The parks measure will not include a $5 million bond issue to build a new park east of the 15 Freeway. A senior tax exemption was also cut.

On June 7, Wildomar residents will have the opportunity to vote on whether they want to incur a special tax to keep their city parks open. But voters won’t be asked to decide the fate of new park construction.

During Monday night’s Wildomar City Council meeting, members unanimously voted to approve resolutions that pave the way for a June special municipal election and a ballot measure aimed at funding city parks.

The measure will, if passed by city residents June 7, see the formation of a Community Facilities District and an annual base tax of $28 imposed on Wildomar property owners to pay for maintenance of the city’s three existing parks.

With the resolutions, council members dropped the idea of putting forth a ballot measure that, in addition to the $28 annual base tax, would have also asked voters whether the city should incur $5 million in debt via bonds. The money would have been used to construct a new city park east of the 15 Freeway. Under such a plan, residents would have paid back the debt at an additional annual base tax rate of $17.

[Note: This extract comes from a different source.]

Calculated properties

At the HSE06+D3 level, sulfur dioxide (Aea2) (under 1 GPa pressure) shows a maximum first-shell bond length around sulfur of 1.423 Å. According to r²SCAN, cesium hydrosulfide (P2_1/m) ((010) biaxial strain, ε = -0.5%) has a maximum first-shell bond length around sulfur of 1.344 Å. At the HSE06+D3 level, AuPS2 (Cm) (+0.8% uniaxial strain along [001]) shows a maximum first-shell bond length around sulfur of 2.103 Å and an average Poisson strain of -0.239 %. According to GGA-PBEsol, Sn5S2Te3 (Cm) ((001) biaxial strain, ε = -1%) has a maximum first-shell bond length around sulfur of 2.904 Å and a perpendicular strain ε_⊥ along the (001) normal of 1.096 %. According to r²SCAN, Pb2SSe (C2/m) (-3% biaxial strain in the (001) plane) has a maximum first-shell bond length around sulfur of 3.028 Å and a perpendicular strain ε_⊥ along the (001) normal of 2.339 %. At the r²SCAN level, Ba4SeS2Te (Pmmm) (uniaxial strain ε = +1.5% along [001]) shows a maximum first-shell bond length around sulfur of 3.369 Å and an average Poisson strain of -0.426 %. According to HSE, Pb3ZnSTe2Se (Pm) (uniaxial strain ε = +1.2% along [001]) has a maximum first-shell bond length around sulfur of 2.813 Å and an average Poisson strain of -0.347 %. According to r²SCAN, BaCu2GeS3Se (P1) has a maximum first-shell bond length around sulfur of 2.532 Å. At the r²SCAN level, Zn5S2Se3 (Imm2) (uniaxial strain ε = +1.2% along [010]) shows a maximum first-shell bond length around sulfur of 2.358 Å and an average Poisson strain of -0.352 %. According to r2SCAN+D3(BJ), Al4Se3S3 (Cm) (uniaxial strain ε = +0.5% along [001]) has a maximum first-shell bond length around sulfur of 2.372 Å and an average Poisson strain of -0.123 %. At the r²SCAN level, Tl2Au2Se3S (Amm2) (uniaxial strain ε = -1.2% along [010]) shows a maximum first-shell bond length around sulfur of 2.395 Å and an average Poisson strain of 0.316 %. At the rVV10 level, silicon monosulfide (Cmc2_1) ((010) biaxial strain, ε = +1%) shows a maximum first-shell bond length around sulfur of 2.187 Å and a perpendicular strain ε_⊥ along the (010) normal of -0.992 %. According to r2SCAN+D3(BJ), InSbS3 (Cmc2_1) (uniaxial strain ε = -2.4% along [010]) has a maximum first-shell bond length around sulfur of 2.967 Å and an average Poisson strain of 0.257 %. At the r²SCAN level, Hg3ZnS2Te2 (Pmm2) ((001) biaxial strain, ε = +1.2%) shows a maximum first-shell bond length around sulfur of 2.606 Å and a perpendicular strain ε_⊥ along the (001) normal of -1.727 %. At the r²SCAN level, Ni2PdS4 (Cmmm) (under 6 GPa pressure) shows a maximum first-shell bond length around sulfur of 2.359 Å and a ΔV/V of -5.746 %. According to r²SCAN, rubidium hydrosulfide (Cmcm) ((001) biaxial strain, ε = -1%) has a maximum first-shell bond length around sulfur of 1.347 Å and a perpendicular strain ε_⊥ along the (001) normal of 0.694 %. According to r2SCAN+D3(BJ), In3Ga3SSe5 (Cm) ((001) biaxial strain, ε = +1.5%) has a maximum first-shell bond length around sulfur of 2.402 Å and a perpendicular strain ε_⊥ along the (001) normal of -0.625 %. According to HSE, NaLi3Be2S4 (Cm) (under 8 GPa pressure) has a maximum first-shell bond length around sulfur of 2.101 Å and a ΔV/V of -12.61 %. At the r2SCAN+D3(BJ) level, W2SnS3Se3 (Cm) ((001) biaxial strain, ε = +0.8%) shows a maximum first-shell bond length around sulfur of 2.689 Å and a perpendicular strain ε_⊥ along the (001) normal of -0.494 %. According to r²SCAN, Cs5K3S2Se2 (Cm) (uniaxial strain ε = +2.4% along [100]) has a maximum first-shell bond length around sulfur of 3.601 Å and an average Poisson strain of -0.885 %. According to r²SCAN, Ga2SSe2 (Imm2) has a maximum first-shell bond length around sulfur of 2.214 Å. According to r²SCAN, MgZnSeS (P1) (-2.4% biaxial strain in the (001) plane) has a maximum first-shell bond length around sulfur of 2.472 Å and a perpendicular strain ε_⊥ along the (001) normal of 2.187 %. At the HSE level, Mg2Zn2S3Te (Amm2) shows a maximum first-shell bond length around sulfur of 2.522 Å. At the r²SCAN level, silver(II) sulfate (P-1) ((010) biaxial strain, ε = -3%) shows a maximum first-shell bond length around sulfur of 1.487 Å and a perpendicular strain ε_⊥ along the (010) normal of 3.240 %.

“I’m not in favor of a bond,” Councilman Tim Walker said, adding that he felt the measure stood a better chance of voter approval without the bond issue.

“I think the voters will be hard pressed to vote for the bond issue,” Councilman Ben Benoit said.

Council members also came to consensus and voted to adopt resolutions that stripped a senior tax exemption out of the measure.

All council members expressed their disappointment at removing the senior exemption, but said they were willing to make the concession to avoid possible legal action from some in the community who say such an exemption favors a particular group of people.

“I think this is a sad day,” Mayor Marsha Swanson said of removing the senior tax exemption. “I’m a fighter, but I’d rather take it out (the exemption) than fight a legal battle.”

Councilwoman Bridgette Moore has been an outspoken parks’ advocate for many years, and her disappointment in the concessions was noted Monday night.

"I don't like it and it's not what I want," she said, but affirmed her support for the measure moving forward.

“We have to have a united front,” she said to City Council and community supporters, adding that it will take significant campaigning to ensure the measure gets the two-thirds majority it needs to pass in June.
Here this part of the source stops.